Dwyane Wade scored 26 points, LeBron James finished with 24 points and seven assists, and the Heat shot a season-best 58 percent on the way to topping the New Orleans Hornets 106-90 on Saturday night.
Chris Bosh scored 13, and Ray Allen and Shane Battier each added 11 for Miami, which took control by outscoring the Hornets 33-10 over the final 11 minutes of the second quarter. New Orleans started the game 10 for 12 from the floor, then shot 9 for 31 over the rest of the half.
”We’ve got to defend. It’s that simple,” James said. ”When we defend, the game’s that much easier for us.”
Ryan Anderson scored 24 for New Orleans, which got 20 from Robin Lopez and 12 from Jason Smith. The Hornets turned the ball over 19 times, and Miami converted the miscues into 22 points.
New Orleans outscored Miami by one point in the first quarter, and one point over the course of the second half. The Hornets only got to the foul line 13 times, compared with 24 for the Heat.
”When they’re grabbing you like they grab you, without a foul, it’s hard to control the ball,” Hornets coach Monty Williams said. ”Our guys are getting fouled on jump shots and it’s hard to not get frustrated. I’m out there fighting for our guys, but that’s something that’s really frustrating. It’s hard to be able to go to the basket when somebody has both hands on you.”
James has scored at least 20 points in all 18 Miami games this season. He tied a Heat record by scoring 20 in 23 straight regular-season games (going back to last season) and 39 consecutive games overall, including playoffs. He made 10 of his first 11 shots on Saturday.

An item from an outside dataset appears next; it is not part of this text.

0.7943, 0.5574, 0.9021], ["O", 0.9757, 0.6431, 0.751], ["O", 0.6416, 0.274, 0.9631], ["O", 0.6532, 0.8224, 0.6674], ["Ge", 0.7508, 0.3728, 0.8201], ["O", 0.2038, 0.0546, 0.6997], ["O", 0.2392, 0.034, 0.9427], ["O", 0.3713, 0.6358, 0.5939], ["O", 0.195, 0.7861, 0.7298], ["Ca", 0.0383, 0.3812, 0.9234], ["O", 0.3769, 0.3901, 0.4265], ["Ge", 0.9353, 0.9736, 0.5129], ["O", 0.161, 0.4408, 0.4951], ["O", 0.0921, 0.2001, 0.7629], ["O", 0.6582, 0.3, 0.7114], ["O", 0.956, 0.5728, 0.8958], ["Ge", 0.5506, 0.0196, 0.8692], ["Ge", 0.0099, 0.4565, 0.5105], ["O", 0.1164, 0.6294, 0.4366], ["Ge", 0.5871, 0.9048, 0.7074], ["Ge", 0.9309, 0.0924, 0.6385], ["Ge", 0.2957, 0.1484, 0.6693], ["Ge", 0.9228, 0.4942, 0.7602], ["Ca", 0.9785, 0.065, 0.9101], ["O", 0.8674, 0.8741, 0.4243], ["O", 0.7404, 0.4469, 0.8682], ["O", 0.9653, 0.1433, 0.6879], ["Ca", 0.3971, 0.4976, 0.9184], ["O", 0.0128, 0.0802, 0.8309], ["O", 0.3052, 0.2789, 0.8991], ["O", 0.0192, 0.4076, 0.7905], ["O", 0.0813, 0.9718, 0.5355], ["O", 0.0555, 0.2006, 0.9627], ["O", 0.7254, 0.7907, 0.5869], ["Ge", 0.4798, 0.9682, 0.5172], ["O", 0.4533, 0.4277, 0.7476], ["O", 0.7631, 0.625, 0.5329], ["O", 0.5904, 0.7423, 0.9668], ["O", 0.9793, 0.0403, 0.465], ["O", 0.2863, 0.2409, 0.4782], ["O", 0.7144, 0.3045, 0.5571], ["Ge", 0.9753, 0.9501, 0.8027], ["Ge", 0.5644, 0.198, 0.687], ["Ge", 0.5145, 0.6518, 0.8309], ["O", 0.6287, 0.1469, 0.8852], ["O", 0.3913, 0.8863, 0.9809], ["O", 0.1277, 0.6033, 0.6296], ["Ge", 0.7399, 0.631, 0.5857], ["O", 0.4164, 0.3829, 0.979], ["O", 0.0137, 0.563, 0.5494], ["Ge", 0.7307, 0.4339, 0.6939], ["O", 0.6397, 0.5598, 0.7059], ["O", 0.3707, 0.7208, 0.8463], ["O", 0.8749, 0.943, 0.6355], ["O", 0.8672, 0.6021, 0.6177], ["Ge", 0.4979, 0.0944, 0.5995], ["O", 0.397, 0.6351, 0.6969], ["O", 0.2188, 0.273, 0.6492], ["O", 0.701, 0.7275, 0.4594], ["O", 0.7787, 0.4936, 0.7856], ["O", 0.3693, 0.0667, 0.6293], ["O", 0.4826, 0.1101, 0.5468], ["O", 0.5782, 0.9885, 0.8178], ["O", 0.6233, 0.1204, 0.4351], ["O", 0.8277, 0.9113, 0.8173], ["Ge", 0.3433, 0.1356, 0.919], ["O", 0.6183, 0.9989, 0.6066], ["Ge", 0.2764, 0.3545, 0.5174], ["O", 0.5493, 0.8857, 0.8997], ["Ge", 0.126, 0.2722, 0.605], ["O", 0.6118, 0.302, 0.8068], ["Ge", 0.8213, 0.2386, 0.5219], ["O", 0.3245, 0.638, 0.4803], ["O", 0.8565, 0.8391, 0.5131], ["O", 0.4127, 0.2088, 0.7004], ["Ge", 0.682, 0.8744, 0.8017], ["Ge", 0.7151, 0.2886, 0.61], ["O", 0.4296, 0.8904, 0.7126], ["O", 0.8874, 0.8751, 0.9871], ["O", 0.8483, 0.2485, 0.8155], ["O", 0.9114, 0.3753, 0.9868], ["Ge", 0.6194, 0.7473, 0.9135], ["Ge", 0.0082, 0.2441, 0.8074], ["O", 0.9584, 0.3158, 0.5284], ["Ge", 0.4752, 0.3771, 0.7977], ["O", 0.0725, 0.822, 0.8083], ["Ge", 0.0171, 0.7247, 0.907], ["O", 0.7414, 0.5129, 0.9501], ["O", 0.3464, 0.2876, 0.8108], ["O", 0.3489, 0.9087, 0.5405], ["O", 0.5372, 0.7024, 0.5236], ["Ge", 0.4575, 0.5138, 0.6166], ["O", 0.1911, 0.8259, 0.4752], ["O", 0.442, 0.9895, 0.4651], ["Ge", 0.7236, 0.896, 0.6258], ["Ge", 0.3228, 0.7783, 0.6978], ["O", 0.7391, 0.4128, 0.6407]]}, "structure_after_r2scan": {"lattice_angstrom": [[10.99, 0.0, 0.0], [0.0, 10.99, 0.0], [0.0, 0.0, 32.487]], "sites_fractional": [["Si", 0.9627, 0.9743, 0.4208], ["Si", 0.2812, 0.2696, 0.4268], ["Si", 0.0113, 0.5262, 0.4211], ["Si", 0.2425, 0.6908, 0.4471], ["Si", 0.5129, 0.0206, 0.422], ["Si", 0.7255, 0.216, 0.4254], ["Si", 0.4823, 0.4808, 0.4182], ["Si", 0.7598, 0.7651, 0.418], ["Ge", 0.1197, 0.3671, 0.3868], ["Si", 0.3755, 0.129, 0.3818], ["Ge", 0.1208, 0.8774, 0.3816], ["Si", 0.3669, 0.6369, 0.3842], ["Ge", 0.6295, 0.3676, 0.3813], ["Si", 0.8708, 0.1255, 0.3795], ["Ge", 0.6136, 0.8732, 0.3805], ["Si", 0.8735, 0.6273, 0.3787], ["Si", 0.9996, 0.2494, 0.3395], ["Ge", 0.2518, 0.0013, 0.3393], ["Si", 0.0008, 0.7495, 0.338], ["Ge", 0.2472, 0.4995, 0.3411], ["Si", 0.4994, 0.2485, 0.338], ["Ge", 0.746, 0.998, 0.3376], ["Si", 0.4928, 0.7479, 0.3386], ["Ge", 0.7512, 0.4983, 0.3378], ["Si", 0.1236, 0.1264, 0.296], ["Si", 0.3764, 0.3736, 0.296], ["Si", 0.1236, 0.6264, 0.296], ["Si", 0.3764, 0.8736, 0.296], ["Si", 0.6236, 0.1264, 0.296], ["Si", 0.8764, 0.3736, 0.296], ["Si", 0.6236, 0.6264, 0.296], ["Si", 0.8764, 0.8736, 0.296], ["Si", 0.9986, 0.0014, 0.2546], ["Si", 0.2514, 0.2486, 0.2546], ["Si", 0.9986, 0.5014, 0.2546], ["Si", 0.2514, 0.7486, 0.2546], ["Si", 0.4986, 0.0014, 0.2546], ["Si", 0.7514, 0.2486, 0.2546], ["Si", 0.4986, 0.5014, 0.2546], ["Si", 0.7514, 0.7486, 0.2546], ["Ge", 0.1236, 0.3736, 0.2124], ["Si", 0.3764, 0.1264, 0.2124], ["Ge", 0.1236, 0.8736, 0.2124], ["Si", 0.3764, 0.6264, 0.2124], ["Ge", 0.6236, 0.3736, 0.2124], ["Si", 0.8764, 0.1264, 0.2124], ["Ge", 0.6236, 0.8736, 0.2124], ["Si", 0.8764, 0.6264, 0.2124], ["Si", 0.9986, 0.2486, 0.1691], ["Ge", 0.2514, 0.0014, 0.1691], ["Si", 0.9986, 0.7486, 0.1691], ["Ge", 0.2514, 0.5014, 0.1691], ["Si", 0.4986, 0.2486, 0.1691], ["Ge", 0.7514, 0.0014, 0.1691], ["Si", 0.4986, 0.7486, 0.1691], ["Ge", 0.7514, 0.5014, 0.1691], ["Si", 0.1236, 0.1264, 0.1269], ["Si", 0.3764, 0.3736, 0.1269], ["Si", 0.1236, 0.6264, 0.1269], ["Si", 0.3764, 0.8736, 0.1269], ["Si", 0.6236, 0.1264, 0.1269], ["Si", 0.8764, 0.3736, 0.1269], ["Si", 0.6236, 0.6264, 0.1269], ["Si", 0.8764, 0.8736, 0.1269], ["Si", 0.0015, 0.0004, 0.0855], ["Si", 0.2588, 0.2403, 0.0869], ["Si", 0.0026, 0.5006, 0.0853], ["Si", 0.2536, 0.7452, 0.0843], ["Si", 0.505, 0.9981, 0.085], ["Si", 0.7482, 0.2499, 0.0864], ["Si", 0.5019, 0.5017, 0.0843], ["Si", 0.7491, 0.7491, 0.0852], ["Ge", 0.1235, 0.3567, 0.0478], ["Si", 0.3918, 0.1321, 0.0419], ["Ge", 0.125, 0.871, 0.0423], ["Si", 0.3735, 0.619, 0.0403], ["Ge", 0.6186, 0.3651, 0.042], ["Si", 0.8689, 0.1216, 0.0458], ["Ge", 0.6025, 0.8494, 0.0416], ["Si", 0.8776, 0.6271, 0.0431], ["Si", 0.9844, 0.2529, 0.0058], ["Ge", 0.2759, 0.9852, 0.0018], ["Si", 0.9785, 0.7696, 0.0017], ["Ge", 0.26, 0.4605, 0.0016], ["Si", 0.4933, 0.2574, 0.9893], ["Ge", 0.7581, 0.9719, 0.006], ["Si", 0.4429, 0.7371, 0.9847], ["Ge", 0.7784, 0.4704, 0.0024], ["O", 0.5518, 0.2053, 0.6265],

The Heat have been plagued by defensive issues at times this season, especially lately, and they looked to have returned in the early going on Saturday. The Hornets ran out to a 25-18 lead by the time this game was 7 minutes old, playing almost flawlessly in the early going.
It didn’t last much longer.
Not only did Miami soon clamp down on the defensive end, the Heat offense began really clicking as well.
”Better activity tonight,” Heat coach Erik Spoelstra said. ”You could see the motor was better. We didn’t do everything right. We still had a handful of breakdowns. But the commitment on the defensive end was better than the past two games.”
Take away Smith’s 5-of-7 effort in the second quarter, and the rest of the Hornets shot 2 for 13 in those 12 minutes when the game turned. Miami outscored New Orleans 33-15 in the quarter – James, Bosh and Wade outscored the Hornets by three – and seven different Heat players had at least one assist in that period alone.
New Orleans’ starters were 1 for 2 in the pivotal second quarter, both of those shots by Lopez. Anderson was limited to 31 seconds of time on the court in the second because of foul trouble, and the other three Hornets starters besides Lopez failed to get a shot off in more than 12 combined minutes.
”The positive that we can take away is that in the second half I think we held them to 40 or 42 points,” Lopez said. ”Imagine if we had come out with that effort from the get-go. It could have been a different game for us.”
By halftime, Miami’s lead was 64-47, and the Heat weren’t in much trouble again – though they had to work in the final minutes to finish off the team with the worst record so far in the Western Conference. Anderson and Greivis Vasquez made consecutive 3-pointers to get the Hornets within nine late in the third quarter. And with 4:40 left, Lopez’s three-point play helped New Orleans close to 95-87.
That was the last gasp for New Orleans. Battier took a pass from James and made a 3-pointer from the right corner with just under 3 minutes left, giving the Heat a 101-87 lead, and Wade sealed it with a jumper on the next Miami possession, part of what became an 11-0 game-deciding run.
”We just want to work on consistency now,” Bosh said. ”Our antennas are up about it.”